A white tea that is roasted and packed in bamboo. Because of this processing, the leaves are broken up more than usual, so it has a pretty strong, punchy, slightly bitter start for a white tea. However, it mellows out on subsequent steeps and develops a nice fruity sweetness with good hui gan.
A very fresh shade-dried white tea, so the leaves on the cake are silver and fluffy and the flavors are very floral and mild. Relaxing and helped me pull through wrapping up a chapter draft in the afternoon (hehe). The sweetness develops over time with a really peachy undertone popping out on the third steep, then fading back to mingle with the light floral taste.
This is a delightfully complex oolong that brings a bunch of nice flavors together. The first steep comes on strong with a sort of tang combined with creaminess that is really unique, and both those flavors chill out in later steeps to blend with the herby and mildly fruity aftertaste.
I got some supposedly-chocolatey ripe puers from White2Tea because I was down to about 2-3 sessions worth of the 2013 w2t brick they included in one of their subscription boxes. That one had underwhelmed me before I had a gaiwan but preparing it gongfu style unlocked the very smooth, rich flavors an aged tea like that had... which end up weirdly being a tiiiny bit like dark chocolate brownie batter in terms of taste and mouthfeel. Weird and heavenly.

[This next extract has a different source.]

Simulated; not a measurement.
{"formula": "KNa2AuS2", "space_group": "Pnnm", "property": "electric field gradients and quadrupole couplings", "method": {"name": "r²SCAN+rVV10", "program": "dft", "known_error": "In our tests on 74 crystals, 83 quadrupole couplings of various elements lay typically 10% from the measured ones, and within 25% four times in five, though small ones can be far off."}, "notes": ["The gradients are for atoms at rest. Vzz is the tensor's principal value of largest size. A coupling is the size of eQVzz/h, for the isotope's tabulated quadrupole moment Q (Stone, IAEA, INDC(NDS)-0833, 2021). The gradients are calculated with harder PAW data than usual, which can change the gradients at elements other than Au by about a tenth.", "Spin–orbit coupling is left out, which can move the gradients at and beside Au. In our tests it moved some heavy elements' by next to nothing, and Bi's in Bi₂Se₃ by over half.", "The remaining notes are on the crystal's structure and ground state.", "The gap in r²SCAN+rVV10 is typically 20 to 30% too narrow, by our tests.", "With spin–orbit coupling a gap in r²SCAN+rVV10 is usually too narrow, so it needn't be nearer the real one than the gap without."], "caution": "The crystal's structure or ground state is in some doubt; see the notes after the results.", "values": {"sites": {"K": {"Vzz_1e21_V_per_m2": 0.64, "asymmetry": 0.42, "isotope": "39K", "quadrupole_coupling_size_MHz": 0.935, "highest_NQR_line_MHz": 0.481}, "Na": {"Vzz_1e21_V_per_m2": -0.69, "asymmetry": 0.55, "isotope": "23Na", "quadrupole_coupling_size_MHz": 1.73, "highest_NQR_line_MHz": 0.907}, "S": {"Vzz_1e21_V_per_m2": 9.78, "asymmetry": 0.11, "isotope": "33S", "quadrupole_coupling_size_MHz": 16.4, "highest_NQR_line_MHz": 8.23}}}, "structure": {"cell": {"a": 7.41, "b": 7.565, "c": 5.025}, "sites": [["K", "2a", 0, 0, 0], ["Na", "4g", 0.362, 0.2612, 0], ["Au", "2c", 0, 0.5, 0], ["S", "4g", 0.2694, 0.6533, 0]], "relaxed_in": "r²SCAN+rVV10", "starting_structure": "a calculated one from the Alexandria database"}, "ground_state": {"method": "r²SCAN+rVV10", "program": "dft", "energy_above_hull_meV_per_atom": 28, "magnetic_order": "none"}, "notes_on_the_results": {"notes": ["Among the atoms of Au, Vzz lies along 2 different directions.", "By Löwdin's projections, Au's d orbitals hold 9.69 electrons, and dxy + dx²−y² − (dxz + dyz)/2 − dz² is +0.26, with z along the axis of Vzz. These counts move charge from anions to cations, so they compare only between sites with like neighbours, and to about 0.03 electron. A positive imbalance makes Vzz more positive, but uneven p orbitals, which aren't counted, often outweigh it.", "The remaining notes are on the crystal's structure and ground state.", "The crystal's relaxation moved far from the starting structure."]}, "run_times": {"this_property": ["r²SCAN+rVV10 single point with electric field gradients (12 atoms, 144 k-points, 800 eV cutoff): 48 s on 4 vCPUs (Intel Xeon).", "r²SCAN+rVV10 single point (12 atoms, 144 k-points): 49 s on 4 vCPUs (Intel Xeon).", "Together these used 6.5 vCPU-minutes."]}}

This one didn't quite reach that level... The first steep was the very basic "wet leaf" flavor a lot of these have with a slightly worrying chalky/fishy taste under it. But over time it deepened to a very dark steep that started getting at the thicker soup and slightly chocolatey tastes I wanted. I'll play with it some more...
Brewing method: 7oz tea coin in gaiwan, boiling water (2 min soak rinse to start then steep as usual)
A tea coin... this seems to be a popular style of convenience packaging for a few manufacturers lately. It's undeniably more convenient to have the exact amount you need rather than having to break up and weigh parts of a larger tea cake. However, I was hesitant about the long soaking, given that I usually just rinse leaves and then do quick steeps, starting at 10 and adding 5-10 secs each time. My delicate scents and flavors!! I usually break up the White2Tea minis by hand rather than soaking them too. But in this case I gave it a try. The rinse water was very light and the tea overall seemed to respond to a session of several steeps like I expected... so I guess it's fine?
This tea is surprisingly smooth and subtle from the start given the freshness of the material, alongside the typical raw puer grassiness, and has a bit of a creamy, earthy undertone that surprised me. The huigan also has some nice fruity and floral elements to it.
I'll probably be singing the praises of this tea every time I drink it. It's a little pricy, and the brick format is one of the more stubborn ones to get apart that I've had. But it's worth the effort! The leaves break up a bit more in processing, so just 4oz of this tea will do. It's wonderfully rosy in the cup, and starts with a bright, refreshing sour apple type taste then chills out over steeps to a smooth, sweet yet complex, slightly floral oolong flavor.
What a difference a year makes! The initial intensity of the really fresh tea is wayyy smoothed out now. It still is a little bitter on the later/stronger steeps in a way that brings about a strong "returning sweetness," but overall the taste is now much less grassy and much more strong on a sort of brown sugar sweetness with an apricotty aftertaste.
A very fresh tea from White 2 Tea's Tea Club. Opening the cake, there was this immediate grassy/manure type smell similar to Green Hype, but with a bit more dirt and sweetness. Because it's so fresh, the initial taste is very punchy and a bit bitter, but with an underlying peachy sweetness I'm excited to see develop. I might compare it to the 2024 cake that's been aged for a year tomorrow.
Starts out with a sweet warmth similar to toy glass candy mixed with a bit of salty grassiness. The sweetness also becomes a little more plant-y as you go. Energizing, good for many steeps.
After a brisk autumn walk on my day off, I wanted something that was kind of like fallen leaves with a slight touch of decay. That's almost exactly what this tea smells like, with a mild layer of sweet creaminess once brewed. I had three steeps while setting up this new page on the blog, and they were smooth and earthy throughout.